Your objective.
Use the text on the militarization of local police to answer these questions.
1. According to Rizer and Hartmann, what have both large and small police departments acquired for use in domestic police work?
2. How much did the vehicle deployed by the Tampa police weigh?
3. Which teams are no longer used for extreme situations but for everyday policing?

Given passage.
......
The militarization of local law enforcement

One of the many disturbing trends since 9/11 is the steady militarization of our domestic police. Thanks to loads of money and equipment funneled through Homeland Security to local communities, local police are increasingly using military weaponry designed for “combating terrorism” for everyday police work.

According to Rizer and Hartmann writing for the Atlantic, before 9/11, small-town police officers had a standard shotgun, and possibly a high-powered rifle, and a surplus M-16, for use by the supervising officer. But now, police officers “routinely walk the beat armed with assault rifles and garbed in black full-battle uniforms.” Both large and small police departments have “acquired bazookas, machine guns, and even mini-tanks for use in domestic police work.”

Besides local police departments stocking up on military weaponry, military training is causing the police to exhibit more aggressive behavior. One recent example is the assault with military grade pepper spray, by a member of a university police force, on peaceful student protestors who were exercising their first amendment rights. Another is the Tampa police rolling out a tank-like vehicle at an Occupy encampment in a park in downtown Tampa.

The Tampa police deployed the massive 12-ton vehicle—one that is supposed to be used for rescuing people in a natural disaster or during a terrorist attack—to intimidate people at a small-scale peaceful protest. This vehicle was purchased from the military and paid for with a Federal security grant, according to the City of Tampa website. It was also underwritten by local corporations. (The city also purchased another smaller amphibious, bulletproof military vehicle equipped with a rotatable 360-degree platform, which can be used to mount a weapon.)

Corporate logos on Tampa police tank

Instead of walking the beat and communicating with residents, police are wearing bulletproof vests, riot gear, dark goggles, and masks even for routine work. S.W.A.T. teams are no longer used for extreme situations, but are used for everyday policing, including serving warrants. Instead of connecting with the community, the police are separating themselves psychologically from the communities they serve. As they become more like the military, they take on a dangerous mindset reserved for soldiers—one that is focused on killing an enemy.
......
Source data.
0.1667, 0.1667, 0.1693], ["Ga", 0.3333, 0.5, 0.1693], ["Ga", 0.5, 0.8333, 0.1693], ["Ga", 0.5, 0.3333, 0.1693], ["Ga", 0.6667, 0.6667, 0.1693], ["Ga", 0.8333, 1.0, 0.1693], ["Ga", 0.6667, 0.1667, 0.1693], ["Ga", 0.8333, 0.5, 0.1693], ["Ga", 0.0, 0.8333, 0.1693], ["Ga", 1.0, 0.3333, 0.1693], ["N", 0.0, 0.5, 0.1832], ["N", 0.1667, 0.8333, 0.1832], ["N", 0.0, 0.0, 0.1832], ["N", 0.1667, 0.3333, 0.1832], ["N", 0.3333, 0.6667, 0.1832], ["N", 0.3333, 0.1667, 0.1832], ["N", 0.5, 0.5, 0.1832], ["N", 0.6667, 0.8333, 0.1832], ["N", 0.5, 0.0, 0.1832], ["N", 0.6667, 0.3333, 0.1832], ["N", 0.8333, 0.6667, 0.1832], ["N", 0.8333, 0.1667, 0.1832], ["Ga", 0.0, 0.5, 0.2258], ["Ga", 0.1667, 0.8333, 0.2258], ["Ga", 0.0, 0.0, 0.2258], ["Ga", 0.1667, 0.3333, 0.2258], ["Ga", 0.3333, 0.6667, 0.2258], ["Ga", 0.3333, 0.1667, 0.2258], ["Ga", 0.5, 0.5, 0.2258], ["Ga", 0.6667, 0.8333, 0.2258], ["Ga", 0.5, 0.0, 0.2258], ["Ga", 0.6667, 0.3333, 0.2258], ["Ga", 0.8333, 0.6667, 0.2258], ["Ga", 0.8333, 0.1667, 0.2258], ["N", 0.1667, 0.6667, 0.2397], ["N", 0.3333, 1.0, 0.2397], ["N", 0.1667, 0.1667, 0.2397], ["N", 0.3333, 0.5, 0.2397], ["N", 0.5, 0.8333, 0.2397], ["N", 0.5, 0.3333, 0.2397], ["N", 0.6667, 0.6667, 0.2397], ["N", 0.8333, 1.0, 0.2397], ["N", 0.6667, 0.1667, 0.2397], ["N", 0.8333, 0.5, 0.2397], ["N", 0.0, 0.8333, 0.2397], ["N", 1.0, 0.3333, 0.2397], ["H", 0.3333, 1.0, 0.2619], ["H", 0.1667, 0.1667, 0.2619], ["H", 0.3333, 0.5, 0.2619], ["H", 0.5, 0.8333, 0.2619], ["H", 0.6667, 0.6667, 0.2619], ["H", 0.6667, 0.1667, 0.2619], ["H", 0.8333, 0.5, 0.2619], ["H", 0.0, 0.8333, 0.2619], ["H", 1.0, 0.3333, 0.2619], ["In", 0.4938, 0.8381, 0.6757], ["O", 0.7164, 0.9046, 0.8257], ["O", 0.3992, 0.0323, 0.8108], ["O", 0.8871, 0.3982, 0.7539], ["In", 0.9265, 0.2936, 0.6816], ["O", 0.4328, 0.9602, 0.705], ["O", 0.5362, 0.2905, 0.7032], ["O", 0.8256, 0.1759, 0.962], ["O", 0.0613, 0.5585, 0.9067], ["O", 0.5173, 0.1829, 0.9152], ["In", 0.3292, 0.0043, 0.9322], ["Hf", 0.6831, 0.4905, 0.6749], ["O", 0.3538, 0.3151, 0.91], ["O", 0.12, 0.2665, 0.7472], ["In", 0.5021, 0.681, 0.9352], ["O", 0.7081, 0.0537, 0.9046], ["Hf", 0.5729, 0.7524, 0.8003], ["O", 0.0086, 0.9846, 0.649], ["In", 0.4945, 0.1343, 0.6731], ["O", 0.4944, 0.0107, 0.9593], ["O", 0.8618, 0.0843, 0.7547], ["O", 0.2351, 0.3573, 0.8545], ["O", 0.6932, 0.647, 0.8005], ["Hf", 0.2434, 0.466, 0.7354], ["O", 0.8109, 0.4942, 0.707], ["Hf", 0.5142, 0.3572, 0.9367], ["O", 0.1053, 0.7306, 0.7051], ["O", 0.2823, 0.0987, 0.7548], ["O", 0.0592, 0.2347, 0.8058], ["O", 0.6734, 0.337, 0.9595], ["In", 0.2621, 0.9259, 0.7301], ["O", 0.7365, 0.1919, 0.7052], ["Hf", 0.2098, 0.7024, 0.802], ["O", 0.9922, 0.1474, 0.694], ["In", 0.1879, 0.514, 0.874], ["In", 0.2403, 0.0743, 0.7999], ["O", 0.4127, 0.7833, 0.7955], ["O", 0.1643, 0.0185, 0.7036], ["O", 0.6753, 0.4925, 0.9105], ["In", 0.6095, 0.1574, 0.8034], ["O", 0.8384, 0.6564, 0.6526], ["O", 0.5263, 0.4842, 0.6469], ["O", 0.4689, 0.84, 0.8605], ["Hf", 0.6721, 0.1515, 0.9385], ["O", 0.1621, 0.4889, 0.7754], ["O", 0.2052, 0.3524, 0.6498], ["In", 0.9459, 0.0355, 0.8247], ["O", 0.3456, 0.2903, 0.806], ["O", 0.1694, 0.77, 0.7626], ["O", 0.8375, 0.1451, 0.6487], ["In", 0.9073, 0.7431, 0.7973], ["O", 0.8861, 0.0697, 0.8652], ["Hf", 0.258, 0.2087, 0.8734], ["O", 0.3376, 0.6746, 0.9614], ["O", 0.1346, 0.0407, 0.9056], ["In", 0.1701, 0.5096, 0.9393], ["O", 0.6444, 0.3561, 0.8149], ["In", 0.8254, 0.9692, 0.6716], ["In", 0.1789, 0.1753, 0.6725], ["Hf", 0.6999, 0.314, 0.7322], ["O", 0.8982, 0.7779, 0.8465], ["O", 0.7689, 0.4848, 0.8605], ["O", 0.6496, 0.8187, 0.6487], ["O", 0.1648, 0.8587, 0.9576], ["In", 0.0903, 0.8645, 0.8694], ["O", 0.8645, 0.7009, 0.7527], ["In", 0.0201, 0.0531, 0.7329], ["O", 0.011, 0.4776, 0.652], ["O", 0.2024, 0.8191, 0.8358], ["O", 0.3393, 0.6354, 0.7029], ["O", 0.6595, 0.3227, 0.6504], ["Hf", 0.6676, 0.9225, 0.8694], ["O", 0.8889, 0.8652, 0.7049], ["Hf", 0.9622, 0.2759, 0.7723], ["O", 0.6216, 0.1164, 0.8524], ["In", 0.7122, 0.7263, 0.7293], ["O", 0.825, 0.2461, 0.8049], ["O", 0.5882, 0.3795, 0.7581], ["O", 0.2973, 0.3533, 0.7041], ["In", 0.8668, 0.4309, 0.8271], ["O", 0.3393, 0.1804, 0.9593], ["O", 0.2044, 0.5583, 0.8302], ["Hf", 0.7638, 0.6505, 0.8776], ["O", 0.0768, 0.2957, 0.9088], ["Hf", 0.9027, 0.2312, 0.8882], ["O", 0.6613, 0.7527, 0.8879], ["O", 0.3356, 0.6616, 0.6493], ["Hf", 0.3984, 0.9697, 0.8534], ["O", 0.0061, 0.0243, 0.9611], ["O", 0.5041, 0.5066, 0.9595], ["O", 0.4546, 0.5567, 0.8167], ["Hf", 0.886, 0.5209, 0.9283], ["O", 0.9674, 0.3761, 0.8587], ["O", 0.5067, 0.9902, 0.6474], ["In", 0.6572, 0.0001, 0.7373], ["O", 0.6074, 0.1313, 0.7585], ["O", 0.6332, 0.8084, 0.7596], ["Hf", 0.2495, 0.4133, 0.8108], ["Hf", 0.5453, 0.4435, 0.7957], ["O", 0.4133, 0.1815, 0.8614], ["O", 0.935, 0.7243, 0.9031], ["In", 0.397, 0.2967, 0.7354], ["In", 0.9796, 0.6083, 0.7406], ["O", 0.7959, 0.3216, 0.9092], ["O", 0.3314, 0.1468, 0.6505], ["O", 0.2804, 0.9134, 0.8905], ["O", 0.9904, 0.494, 0.9612], ["O", 0.3331, 0.5767, 0.9074], ["In", 0.3973, 0.5172, 0.673], ["O", 0.9832, 0.6058, 0.8027], ["O", 0.1828, 0.3563, 0.9637], ["O", 0.5904, 0.5741, 0.7001], ["O", 0.156, 0.7835, 0.6506], ["O", 0.1383, 0.0496, 0.8438], ["In", 0.6218, 0.2867, 0.8755], ["In", 0.159, 0.1981, 0.9375], ["In", 0.0217, 0.829, 0.6761], ["O", 0.6581, 0.8842, 0.7035], ["O", 0.8605, 0.657, 0.9587], ["O", 0.3987, 0.4691, 0.7603], ["In", 0.985, 0.8548, 0.9401], ["Hf", 0.1639, 0.6232, 0.677], ["O", 0.0197, 0.9602, 0.7898], ["O", 0.0802, 0.4608, 0.7075], ["O", 0.669, 0.8282, 0.9572]]}, "structure_after_r2scan": {"lattice_angstrom": [[9.567, 5.524, 0.0], [-9.567, 5.524, 0.0], [0.0, 0.0, 46.012]], "sites_fractional": [["Ga", 0.9998, 0.4942, 0.6109], ["Ga", 0.1684, 0.8266, 0.6108], ["Ga", 0.0018, 0.9966, 0.6084], ["Ga", 0.1718, 0.3356, 0.6098], ["Ga", 0.3348, 0.6652, 0.608], ["Ga", 0.3346, 0.163, 0.6105], ["Ga", 0.5041, 0.4956, 0.6074], ["Ga", 0.6642, 0.8283, 0.609], ["Ga", 0.5017, 0.9972, 0.6081], ["Ga", 0.6667, 0.3295, 0.61], ["Ga", 0.8355, 0.6655, 0.6111], ["Ga", 0.834, 0.1626, 0.6093], ["N", 0.1653, 0.6603, 0.5958], ["N", 0.3317, 0.995, 0.5961], ["N", 0.1688, 0.166, 0.5963], ["N", 0.3382, 0.5005, 0.5952], ["N", 0.4998, 0.8306, 0.5947], ["N", 0.5002, 0.3267, 0.595], ["N", 0.6711, 0.6652, 0.5954], ["N", 0.8337, 0.9953, 0.5956], ["N", 0.6686, 0.1655, 0.5955], ["N", 0.8349, 0.498, 0.597], ["N", 0.0026, 0.8291, 0.5964], ["N", 0.0021, 0.3307, 0.5961], ["Ga", 0.166, 0.6658, 0.5535], ["Ga", 0.3326, 0.9993, 0.5537], ["Ga", 0.1675, 0.167, 0.5537], ["Ga", 0.3338, 0.5001, 0.553], ["Ga", 0.5001, 0.8331, 0.5528], ["Ga", 0.4999, 0.3318, 0.5531], ["Ga", 0.668, 0.667, 0.5533], ["Ga", 0.8333, 0.9995, 0.5533], ["Ga", 0.6671, 0.167, 0.5533], ["Ga", 0.8337, 0.5, 0.5541], ["Ga", 0.0002, 0.8322, 0.5537], ["Ga", 0.0004, 0.3334, 0.5537], ["N", 0.0, 0.5, 0.5394], ["N", 0.1667, 0.8333, 0.5394], ["N", 0.0, 0.0, 0.5394], ["N", 0.1667, 0.3333, 0.5394], ["N", 0.3333, 0.6667, 0.5394], ["N", 0.3333, 0.1667, 0.5394], ["N", 0.5, 0.5, 0.5394], ["N", 0.6667, 0.8333, 0.5394], ["N", 0.5, 0.0, 0.5394], ["N", 0.6667, 0.3333, 0.5394], ["N", 0.8333, 0.6667, 0.5394], ["N", 0.8333, 0.1667, 0.5394], ["Ga", 0.0, 0.5, 0.4969], ["Ga", 0.1667, 0.8333, 0.4969], ["Ga", 0.0, 0.0, 0.4969], ["Ga", 0.1667, 0.3333, 0.4969], ["Ga", 0.3333, 0.6667, 0.4969], ["Ga", 0.3333, 0.1667, 0.4969], ["Ga", 0.5, 0.5, 0.4969], ["Ga", 0.6667, 0.8333, 0.4969], ["Ga", 0.5, 0.0, 0.4969], ["Ga", 0.6667, 0.3333, 0.4969], ["Ga", 0.8333, 0.6667, 0.4969], ["Ga", 0.8333, 0.1667, 0.4969], ["N", 0.1667, 0.6667, 0.483], ["N", 0.3333, 1.0, 0.483], ["N", 0.1667, 0.1667, 0.483], ["N", 0.3333, 0.5, 0.483], ["N", 0.5, 0.8333, 0.483], ["N", 0.5, 0.3333, 0.483], ["N", 0.6667, 0.6667, 0.483], ["N", 0.8333, 1.0, 0.483], ["N", 0.6667, 0.1667, 0.483], ["N", 0.8333, 0.5, 0.483], ["N", 0.0, 0.8333, 0.483], ["N", 1.0, 0.3333, 0.483], ["Ga", 0.1667, 0.6667, 0.4405], ["Ga", 0.3333, 1.0, 0.4405], ["Ga", 0.1667, 0.1667, 0.4405], ["Ga", 0.3333, 0.5, 0.4405], ["Ga", 0.5, 0.8333, 0.4405], ["Ga", 0.5, 0.3333, 0.4405], ["Ga", 0.6667, 0.6667, 0.4405], ["Ga", 0.8333, 1.0, 0.4405], ["Ga", 0.6667, 0.1667, 0.4405], ["Ga", 0.8333, 0.5, 0.4405], ["Ga", 0.0, 0.8333, 0.4405], ["Ga", 1.0, 0.3333, 0.4405], ["N", 0.0, 0.5, 0.4265], ["N", 0.1667, 0.8333, 0.4265], ["N", 0.0, 0.0, 0.4265], ["N", 0.1667, 0.3333, 0.4265], ["N", 0.3333, 0.6667, 0.4265], ["N", 0.3333, 0.1667, 0.4265], ["N", 0.5, 0.5, 0.4265], ["N", 0.6667, 0.8333, 0.4265], ["N", 0.5, 0.0, 0.4265], ["N", 0.6667, 0.3333, 0.4265], ["N", 0.8333, 0.6667, 0.4265], ["N", 0.8333, 0.1667, 0.4265], ["Ga", 0.0, 0.5, 0.384], ["Ga", 0.1667, 0.8333, 0.384], ["Ga", 0.0, 0.0, 0.384], ["Ga", 0.1667, 0.3333, 0.384], ["Ga", 0.3333, 0.6667, 0.384], ["Ga", 0.3333, 0.1667, 0.384], ["Ga", 0.5, 0.5, 0.384], ["Ga", 0.6667, 0.8333, 0.384], ["Ga", 0.5, 0.0, 0.384], ["Ga", 0.6667, 0.3333, 0.384], ["Ga", 0.8333, 0.6667, 0.384], ["Ga", 0.8333, 0.1667, 0.384], ["N", 0.1667, 0.6667, 0.3701], ["N", 0.3333, 1.0, 0.3701], ["N", 0.1667, 0.1667, 0.3701], ["N", 0.3333, 0.5, 0.3701], ["N", 0.5, 0.8333, 0.3701], ["N", 0.5, 0.3333, 0.3701], ["N", 0.6667, 0.6667, 0.3701], ["N", 0.8333, 1.0, 0.3701], ["N", 0.6667, 0.1667, 0.3701], ["N", 0.8333, 0.5, 0.3701], ["N", 0.0, 0.8333, 0.3701], ["N", 1.0, 0.3333, 0.3701], ["H", 0.3333, 1.0, 0.3479], ["H", 0.1667, 0.1667, 0.3479], ["H", 0.3333, 0.5, 0.3479], ["H", 0.5, 0.8333, 0.3479], ["H", 0.6667, 0.6667, 0.3479], ["H", 0.6667, 0.1667, 0.3479], ["H", 0.8333, 0.5, 0.3479], ["H", 0.0, 0.8333, 0.3479], ["H", 1.0, 0.3333, 0.3479], ["Ga", 0.9958, 0.5004, 0.0011], ["Ga", 0.1641, 0.837, 0.9983], ["Ga", 0.9982, 0.0066, 0.0018], ["Ga", 0.1679, 0.3407, 0.003], ["Ga", 0.3339, 0.6721, 0.001], ["Ga", 0.3316, 0.1691, 0.0004], ["Ga", 0.4989, 0.5063, 0.0007], ["Ga", 0.6667, 0.8357, 0.997], ["Ga", 0.4968, 0.0003, 0.0], ["Ga", 0.667, 0.3359, 0.0007], ["Ga", 0.8317, 0.6653, 0.9993], ["Ga", 0.8337, 0.1697, 0.0008], ["N", 0.1639, 0.6708, 0.0133], ["N", 0.3305, 0.0014, 0.0135], ["N", 0.1674, 0.1712, 0.0147], ["N", 0.3356, 0.5069, 0.0154], ["N", 0.5024, 0.8379, 0.0136], ["N", 0.4991, 0.3369, 0.0135], ["N", 0.6684, 0.6703, 0.0133], ["N", 0.8294, 0.0008, 0.014], ["N", 0.6633, 0.1679, 0.0141], ["N", 0.831, 0.5013, 0.0146], ["N", 0.9977, 0.836, 0.0131], ["N", 0.9984, 0.3364, 0.0152], ["Ga", 0.1664, 0.6676, 0.056], ["Ga", 0.3329, 0.9997, 0.0561], ["Ga", 0.167, 0.1671, 0.0569], ["Ga", 0.3343, 0.5013, 0.0571], ["Ga", 0.5013, 0.8343, 0.056], ["Ga", 0.5, 0.334, 0.0562], ["Ga", 0.6674, 0.6679, 0.0558], ["Ga", 0.8317, 0.9993, 0.0562], ["Ga", 0.666, 0.1666, 0.0563], ["Ga", 0.8329, 0.5004, 0.0567], ["Ga", 0.9998, 0.8332, 0.0559], ["Ga", 0.9993, 0.3336, 0.057], ["N", 0.0, 0.5, 0.0704], ["N", 0.1667, 0.8333, 0.0704], ["N", 0.0, 0.0, 0.0704], ["N", 0.1667, 0.3333, 0.0704], ["N", 0.3333, 0.6667, 0.0704], ["N", 0.3333, 0.1667, 0.0704], ["N", 0.5, 0.5, 0.0704], ["N", 0.6667, 0.8333, 0.0704], ["N", 0.5, 0.0, 0.0704], ["N", 0.6667, 0.3333, 0.0704], ["N", 0.8333, 0.6667, 0.0704], ["N", 0.8333, 0.1667, 0.0704], ["Ga", 0.0, 0.5, 0.1129], ["Ga", 0.1667, 0.8333, 0.1129], ["Ga", 0.0, 0.0, 0.1129], ["Ga", 0.1667, 0.3333, 0.1129], ["Ga", 0.3333, 0.6667, 0.1129], ["Ga", 0.3333, 0.1667, 0.1129], ["Ga", 0.5, 0.5, 0.1129], ["Ga", 0.6667, 0.8333, 0.1129], ["Ga", 0.5, 0.0, 0.1129], ["Ga", 0.6667, 0.3333, 0.1129], ["Ga", 0.8333, 0.6667, 0.1129], ["Ga", 0.8333, 0.1667, 0.1129], ["N", 0.1667, 0.6667, 0.1268], ["N", 0.3333, 1.0, 0.1268], ["N", 0.1667, 0.1667, 0.1268], ["N", 0.3333, 0.5, 0.1268], ["N", 0.5, 0.8333, 0.1268], ["N", 0.5, 0.3333, 0.1268], ["N", 0.6667, 0.6667, 0.1268], ["N", 0.8333, 1.0, 0.1268], ["N", 0.6667, 0.1667, 0.1268], ["N", 0.8333, 0.5, 0.1268], ["N", 0.0, 0.8333, 0.1268], ["N", 1.0, 0.3333, 0.1268], ["Ga", 0.1667, 0.6667, 0.1693], ["Ga", 0.3333, 1.0, 0.1693], ["Ga", 0.1667, 0.1667, 0.1693], ["Ga", 0.3333, 0.5, 0.1693], ["Ga", 0.5, 0.8333, 0.1693], ["Ga", 0.5, 0.3333, 0.1693], ["Ga", 0.6667, 0.6667, 0.1693], ["Ga", 0.8333, 1.0, 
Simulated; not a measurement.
{"material": "Fm-3m LaP(100) on P2₁/m HfS₃(001)", "family": "junctions of semiconductors and insulators", "design": {"substrate": "HfS3", "film": "LaP", "fit": 1}, "method": "One abrupt interface between two stoichiometric slabs in vacuum, at 0 K, with the film strained to the substrate. Indices are on the axes of each space group's standard setting. Each crystal was relaxed beforehand in r²SCAN+rVV10 in VASP. The learned potential PET-MAD ranked its faces and endings, and with D3 chose the arrangement, and but for magnetic metals and some other magnets set the film's thinning and inner displacements and each slab's far face, which DFT holds as they are. r²SCAN+rVV10 in our DFT code (PAW, 480 eV, dipole correction) relaxed up to 6 Å on each side of the interface, and the same atoms of each slab alone, for up to three pairs of endings. The values are those of the pair with the highest work of separation less the cost of its two cuts, which is the potential's less what the bare slabs gain in DFT. Band edges are those of the unstrained bulk crystals in HSE06, plus any spin–orbit shift from r²SCAN in VASP, lined up by the atoms' potentials in each slab's middle, and followed to the interface along any field there.", "check_against_measurements": {"summary": "The valence offsets were compared with published measurements on 103 pairs, whatever face was measured, and the conduction offsets on 40, many of them derived from measured gaps. They were 0.91 and 0.93 eV off (root mean square). Half of the valence offsets were within 0.38 eV, but 19 missed by over 1 eV, and the worst by 3.9 eV. Sorted afterwards, those with a face that is said to be made neutral by a partly filled plane, or with a warning of a field, did no better than predicting no change, and those with a gap of over 6 eV were about 1.2 eV off. The work and the dipole are unchecked. About a fifth of the library was added after this comparison: most of its magnets, ordered alloys and semimetals, every crystal of over 24 atoms, and those with Pr, Nd or a noble gas.", "properties": {"valence offset": {"bar": "missed, with a mean error in a change of 0.92 eV, against a bar of 0.35 and 1.76 for predicting no change", "least_change_taken_as_resolved": "0.95 eV"}, "conduction offset": {"bar": "missed, with a mean error in a change of 0.70 eV, against a bar of 0.35 and 1.42 for predicting no change", "least_change_taken_as_resolved": "0.95 eV"}}}, "known_limit": "Our DFT code often warns that a k-mesh, which is shifted off Γ, lacks the crystal's symmetry. For 107 bulk crystals with that warning, the HSE06 gaps were within 0.1 eV of VASP's. Its effect on the slabs is untested.", "warnings": ["Nothing tests how far the two crystals would react in time, or whether this interface could be grown. Other faces, endings or oxygen contents can give very different values."], "caution": "Some of these results are doubtful; see the notes after them.", "substrate": {"formula": "HfS3", "space_group": "P2_1/m", "lattice_lengths_A": [5.096, 3.591, 8.996], "face": "(001)", "cells_in_the_ending": 1, "outer_planes_before_relaxing": "S₂, Hf at 1.6 Å, S at 2.5 Å", "on_the_relaxed_bare_face": "each element's outermost atom lies at a depth of 0.0 Å for S and 1.6 Å for Hf", "hse06_gap_eV": 1.94, "r2scan_rvv10_gap_without_spin_orbit_coupling_eV": 1.41,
......
Solution for this exercise.
1. Bazookas, machine guns, and even mini-tanks.
2. 12 tons.
3. S.W.A.T. teams.